The title of the paper’s March 24 editorial is “Gas Tax Cap Is Showboating.” Apparently, political showboating in the future is to be frowned upon by editorial editors and writers at the Courant.
A few days before the editorial appeared, Democrats in the General Assembly had devised a TEMPORARY ONE YEAR ONLY cap on the state’s gross receipts tax, a charge placed by the General Assembly on gas upon its arrival in the port of New Haven. The aptly named “gross receipt tax,” in addition to the excise tax on gas at the pump, increases the dollar price of a gallon of gas in Connecticut by about 50 cents, 25 cents for the gross receipt tax and 25 cents for the excise tax at the pump – the highest gas tax in the nation
Connecticut is one of the few states that charge a gross receipt tax, initially levied to pay for upkeep on the state’s transportation infrastructure. Over the years, as so often happens with “dedicated” funds in the tax and spend state, the gross receipts tax revenue stream was partly diverted into the General Fund.

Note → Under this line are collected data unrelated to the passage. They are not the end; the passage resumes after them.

Calculated properties

We ran DFT (r2SCAN) on NaLiGeF₆ in P312 and found that its basal-plane hole effective mass is 39 m_e and its effective hole mass along the crystallographic c axis is 23 m_e. When SrRhPuO6 in P-31c is calculated with DFT (r2SCAN), the basal-plane hole effective mass is 3.7 m_e and the effective hole mass along the crystallographic c axis is 4.5 m_e. We ran DFT (r2SCAN) on YAgMgF₆ in P4₂nm and found that its basal-plane hole effective mass is 3.3 m_e. We ran r2SCAN+U+rVV10 on CaMnBr₄ in C2/m and found that its hole effective mass along the b axis is 1.3 m_e and its hole effective mass at 29° from the a* axis is 5.6 m_e. We ran DFT (r2SCAN) on NaBa₄B₁₀O₁₈BrF₂ in P2₁/c and found that its hole effective mass along the b axis is 6.7 m_e and its hole effective mass at 29° from [101] is 9.4 m_e. When K3Pr2SmO6 in C2/m is calculated with DFT (r2SCAN), the valence-band hole effective mass at an angle of 3° to a is 2.5 m_e, the hole effective mass along the b axis is 2.7 m_e and the hole effective mass at 3° from the normal to the ab plane is 9.8 m_e. When Cr₂SnTeO₈ in Cmmm is calculated with r2SCAN+U, the hole effective mass along a is 7.9 m_e, the effective hole mass along the crystallographic c axis is 10 m_e and the hole effective mass along the b axis is 18 m_e. When NiFe₂Br₆Cl₂ in P3̄ is calculated with r2SCAN+U+rVV10, the basal-plane hole effective mass is 1.6 m_e and the effective hole mass along the crystallographic c axis is 22 m_e. When Mg2Nb2MoO8 in C2/c is calculated with r2SCAN+U, the hole effective mass along the b axis is 3.0 m_e, the hole effective mass along a is 4.9 m_e and the effective hole mass along the crystallographic c axis is 17 m_e. When Li₂MgHfS₄ in I4̄m2 is calculated with DFT (r2SCAN), the basal-plane hole effective mass is 0.64 m_e and the effective hole mass along the crystallographic c axis is 4.1 m_e. When Li₃Ce₃PaSe₈ in R3̄m is calculated with r2SCAN+rVV10, the basal-plane hole effective mass is 48 m_e. When Cs₂NbSBr₅ in I4mm is calculated with r2SCAN+rVV10, the basal-plane hole effective mass is 3.0 m_e and the effective hole mass along the crystallographic c axis is 1.1 m_e. We ran DFT (r2SCAN) on K3Sr2OsO6 in C2/m and found that its hole effective mass along a is 3.0 m_e. We ran r2SCAN+rVV10 on Sr₄AsPBr₂ in P2/m and found that its hole effective mass along the b axis is 0.96 m_e, its hole effective mass at 10° from [101] is 4.4 m_e and its hole effective mass at 10° from [101̄] is 8.2 m_e. When Zr₃Pd₄Bi₂Sb₂ in I4̄2m is calculated with DFT (r2SCAN), the basal-plane hole effective mass is 0.75 m_e and the effective hole mass along the crystallographic c axis is 0.79 m_e. We ran r2SCAN+U on Ba₂FeO₄ in P2₁/c and found that its valence-band hole effective mass at an angle of 14° to a is 15 m_e, its hole effective mass along the b axis is 17 m_e and its hole effective mass at 14° from the normal to the ab plane is 48 m_e. We ran r2SCAN+U+rVV10 on Fr2NiCl4 in I4/mmm and found that its basal-plane hole effective mass is 2.8 m_e and its effective hole mass along the crystallographic c axis is 14 m_e. We ran r2SCAN+rVV10 on RbBiP₂S₆ in P2₁ and found that its effective hole mass along a direction tilted 4° from the c axis is 1.6 m_e, its hole effective mass at 4° from the a* axis is 3.4 m_e and its hole effective mass along the b axis is 5.1 m_e. We ran DFT (r2SCAN) on BaPt₂S₄ in P2₁/m and found that its hole effective mass at 4° from the a* axis is 1.2 m_e, its hole effective mass along the b axis is 1.4 m_e and its effective hole mass along a direction tilted 4° from the c axis is 1.9 m_e. We ran DFT (r2SCAN) on CaIr₂O₆ in P3̄1m and found that its basal-plane hole effective mass is 3.9 m_e and its effective hole mass along the crystallographic c axis is 13 m_e. When K₂In₂Te₃ in C2/m is calculated with r2SCAN+rVV10, the hole effective mass at 3° from the normal to the ab plane is 0.35 m_e, the valence-band hole effective mass at an angle of 3° to a is 2.2 m_e and the hole effective mass along the b axis is 2.2 m_e. When LaCu₂PuO₂Te₂ in P4mm is calculated with DFT (r2SCAN), the basal-plane hole effective mass is 0.68 m_e and the effective hole mass along the crystallographic c axis is 3.9 m_e. We ran r2SCAN+U on Nd2NiO4 in I4/mmm and found that its basal-plane hole effective mass is 0.65 m_e. We ran DFT (r2SCAN) on Bi₅CuS₈ in C2 and found that its hole effective mass along a is 0.46 m_e, its hole effective mass along the b axis is 0.63 m_e and its mh* (⊥ ab plane) is 3.0 m_e. We ran DFT (r2SCAN) on Ca₇IrN₆ in Ibam and found that its hole effective mass along a is 1.4 m_e, its hole effective mass along the b axis is 7.6 m_e and its effective hole mass along the crystallographic c axis is 37 m_e. We ran DFT (r2SCAN) on SrWO₄ in Cmc2₁ and found that its hole effective mass along a is 1.3 m_e and its effective hole mass along the crystallographic c axis is 16 m_e. We ran DFT (r2SCAN) on YAcGeO₅ in C2/c and found that its effective hole mass along the crystallographic c axis is 0.70 m_e and its hole effective mass along the b axis is 34 m_e. We ran r2SCAN+rVV10 on C₁₄H₁₁O₄Rb in C2/c and found that its hole effective mass along the b axis is 1.0 m_e and its effective hole mass along the crystallographic c axis is 19 m_e. When Cs₂GdTmS₄ in P3̄m1 is calculated with r2SCAN+rVV10, the basal-plane hole effective mass is 0.96 m_e and the effective hole mass along the crystallographic c axis is 8.7 m_e. When BaZn₂Ti₂O₇ in Imm2 is calculated with DFT (r2SCAN), the hole effective mass along a is 1.6 m_e and the hole effective mass along the b axis is 8.4 m_e. When C₁₃H₂₂N₂O₂ in P1̄ is calculated with r2SCAN+rVV10, the hole effective mass along a is 2.7 m_e. When Nb₃SeCl₇ in P3m1 is calculated with r2SCAN+rVV10, the basal-plane hole effective mass is 7.8 m_e and the effective hole mass along the crystallographic c axis is 9.7 m_e.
DFT results

monoclinic HfO2 (P21/c), vacancy of Hf, net spin 1 μB at charge -1 and 0 μB at charge -2, in a metastable form at charge -1 | HISS (remark: one charge is never the lowest (negative U)) | ΔQ (-1/-2) 3.55 amu^½ Å | max. atomic displacement, -1/-2 0.13 Å
quartz (silicon(IV) oxide) (P3_221), Fe_Si defect, total spin moment of 4 μB in the 0 charge state and 5 μB in the -1 charge state, with a metastable structure in the -1 charge state | DD-r2SCAN | charge-state transition level (0/-) referenced to the VBM 2.99 eV | charge-state transition level (0/-) under the CBM 7.59 eV
charge-compensated La/Ge co-doped polar orthorhombic ZrO2 (Pca2_1) with La on 12.5% and Ge on 6.25% of cation sites and vacancies on 3.12% of O sites, zero stress, single Zr26La4Ge2O62 SQS, homogeneous polarization switching via Pbcm, O ions crossing the cation planes | PBEsol (remark: the same calculation in r2SCAN+rVV10 missed its lab check; the polar phase is strongly distorted; a more distorted form of the stress-free polar phase is lower; includes an atom's hop to another site; real films switch at far lower fields) | intrinsic switching field from the maximum slope of the energy path, forward 19.5 MV/cm | ideal coercive field from the steepest point of the switching energy profile, backward 29.9 MV/cm
amorphous multicomponent oxide with In, Ga and Zn cations in a mole ratio of 1:4:1, O atom (neighbours Ga at 1.88 Å (which has 5 O), Ga at 1.89 Å (5 O), Ga at 2.02 Å (5 O); H at 2.18 Å; 2.18 Å from the defect) at interstitial H (charge 0; as H on metal; nearest metals Zn at 2.0 Å, Ga at 2.1 Å, Ga at 2.6 Å, Ga at 2.9 Å and Ga at 3.2 Å) | LAK on r2SCAN geometries (remark: a learned potential made the glass; this form is never the stable one in HSE06) | N_s↑ − N_s↓ in the atom's PAW sphere 0.006 electrons | p-projected spin density integrated over the atomic PAW sphere 0.122 electrons
a-Si3N4 with 4.3 NH2/nm² and 4.3 NH/nm², reaction Mo(CO)6 → Mo(CO)5* + CO at a full inhibitor layer of CF3COOH (bound by CF3COOH + NH2* → C2O2F3* + NH3; 3.4 per nm²), in-plane cell area 1.16 nm², pressure of the gas 10 Pa | transition-state theory on optB88-vdW//r2SCAN+rVV10 (remark: not checked against measurements; from a constrained structure, not a true saddle; its edge-sharing tetrahedra may be unusually reactive; one patch of a glass that a learned potential made; the slab has a lower form; with estimated vibrations) | log10 k_fwd (k_fwd in s⁻¹, adsorbed reactant) at 250 °C -5.9
CsCl-type LaZn, cell and coordinates from the r²SCAN meta-GGA | HSE06 + Boltzmann transport with a constant mean free path (remark: the same calculation in r2SCAN missed its lab check; the lattice has imaginary phonons at 295 K in one or more functionals) | Hall carrier density at 295 K from the absolute value of the average Hall coefficient 4.68 ×10²² cm⁻³ | μ_H/λ at 295 K (mean free path λ in nm) 1.06 cm2/V·s
vanadium on S's site in free-standing monolayer 2H-WS2 | HSE06 | preferred charge state when the Fermi level lies at the middle of the band gap 0.00 e | highest thermodynamically stable charge state 1 e | lower end of the range of stable charges -1 e
BHCl2_ads on rhodium (211) | r2SCAN+rVV10//rev-vdW-DF2 (remark: the same calculation in rev-vdW-DF2 missed its lab check; some starts fell apart, so it may be short-lived; the slab's lower magnetic state isn't used) | E_ads (negative if bound) -2.43 eV | reaction energy to form it from the gases HCl, BH3 and H2 -4.21 eV
a-Ta2O5 with a surface OH coverage of 4.7 per nm², (dimethylamino)trimethylsilane adsorbed, in-plane cell area 1.27 nm², pressure of the gas 10 Pa | transition-state theory on HSE06-D3(BJ)//r2SCAN+rVV10 (remark: not checked against measurements; one patch of a glass that a learned potential made; the slab has a lower form) | log10 θ_mol,eq (fractional, non-reactive) at 250 °C -3.3
the gas-phase dissociative electron attachment e⁻ + SbEt2 → SbEt + C2H5⁻ | r2SCAN-D4//ωB97X-D3(BJ) (remark: not checked against measurements) | thermochemical threshold at 0 K 2.35 eV
SnF4(s) (I4/mmm), etch reaction SnF4(s) + 3 CH3SH(g) → SnF(SCH3)3(g) + 3 HF(g) | HSE06-D3(BJ)//r2SCAN+rVV10 (remark: only r2SCAN+rVV10 has a lab check's verdict) | overall reaction energy, normalized per atom removed 0.82 eV
SiO2 over Si3N4, N atom (bonded to 1 H at 1.01 Å and 2 Si at 1.71 to 1.75 Å; 5.1 Å from the defect's centre; 2.9 Å into the amorphous Si3N4 from the interface) at an N vacancy (charge -1; 5.8 Å into the amorphous Si3N4 from the interface) in a stack | PBEsol ΔSCF on HSE06 geometries (remark: atoms' shifts narrowly missed their lab check; one small model of the interface) | core-level shift (CLS) of N 1s from its mean binding energy inside the pristine (defect-free) amorphous Si3N4 0.16 eV | initial-state term of the N 1s XPS chemical shift, measured from the mean peak position within the amorphous Si3N4 layer of the model without the defect -0.27 eV | final-state contribution to the N 1s core-level shift relative to the mean line inside defect-free amorphous Si3N4 0.43 eV
Ge at the Σ5 symmetric tilt grain boundary on the (210) plane with [001] tilt axis in fcc Cu, solute concentration at the boundary of 1 atom/0.86 nm² | RPBE (remark: the same calculation in r2SCAN missed its lab check) | segregation energy at the most stable site, relative to a substitutional site in bulk Cu (negative = favorable segregation) -0.35 eV
gas-phase dissociation HfCl2(NMe2)2⁻ → HfCl2(NMe2)⁻ + NMe2 | ωB97M-V//ωB97X-D3(BJ) (remark: not checked against measurements) | ΔE of dissociation at 0 K 3.40 eV
the gas-phase reaction La(OMe)3 → LaH(OMe)2 + HCHO | transition-state theory on CCSD(T)//PBE0-D3(BJ) (remark: not checked against measurements; the saddle lies below the separated products; a lower saddle may have been missed) | log10 of the first-order rate coefficient at the high-pressure limit, in s⁻¹, at 200 °C -11.0 | log10 of the first-order rate coefficient at the high-pressure limit, in s⁻¹, at 300 °C -5.8 | log10 of the first-order rate coefficient at the high-pressure limit, in s⁻¹, at 400 °C -2.2
SiH3N(CH3)2 adsorbed on Ru/Si-terminated CsCl-type RuSi(110) | rev-vdW-DF2 | nearest surface Si distance from adsorbate N 2.09 Å | nearest surface Ru distance from adsorbate Si 2.38 Å | nearest-neighbour distance from adsorbate Si to surface Si 2.65 Å | nearest surface Ru distance from adsorbate H 1.69 Å | length of the C–N bond in the adsorbed state 1.48 Å | length of the N–Si bond in the adsorbed state 1.85 Å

The Courant notes in its editorial that last year only half of the $334.5 million generated by the receipts tax, about $165.3, tricked down from the taxing authority into the state’s transportation fund, although the Federal Highway Administration last year ranked 75 percent of Connecticut’s road in “less than good” repair.
The state adds its 7.53% Gross Receipts Tax to each wholesale gasoline sale.
The gross receipts tax is especially pernicious because the tax rises automatically with increases in the price of gas and is, unlike the excise tax shown at the pump, hidden from the consumers’ view, an ideal tax for politicians wary of voter’s disapproval at a time when citizens in the state already have been harshly punished by the largest General Assembly sanctioned tax increase in state history.
The super-tax increase, larger even than the massive increase in taxes and consequent spending following the Courant supported Lowell Weicker income tax in 1991, was levied by the first Democratic governor in more than 20 years on sales and service transactions that conscientious editorial writers at the paper doubtless consider, viewing each separately, far more insignificant than the “cost” to state government incurred by a temporary cap on the gross receipts tax. A partial list of new taxes imposed by Mr. Malloy, with the concurrence of the Democratic dominated General Assembly, may be found at the Connecticut Commentary site.
The Courant in its editorial does not oppose the temporary tax relief that would follow upon passage of the Democratic bill because the bill itself, which caps the tax only for one year, is a preposterous fraud.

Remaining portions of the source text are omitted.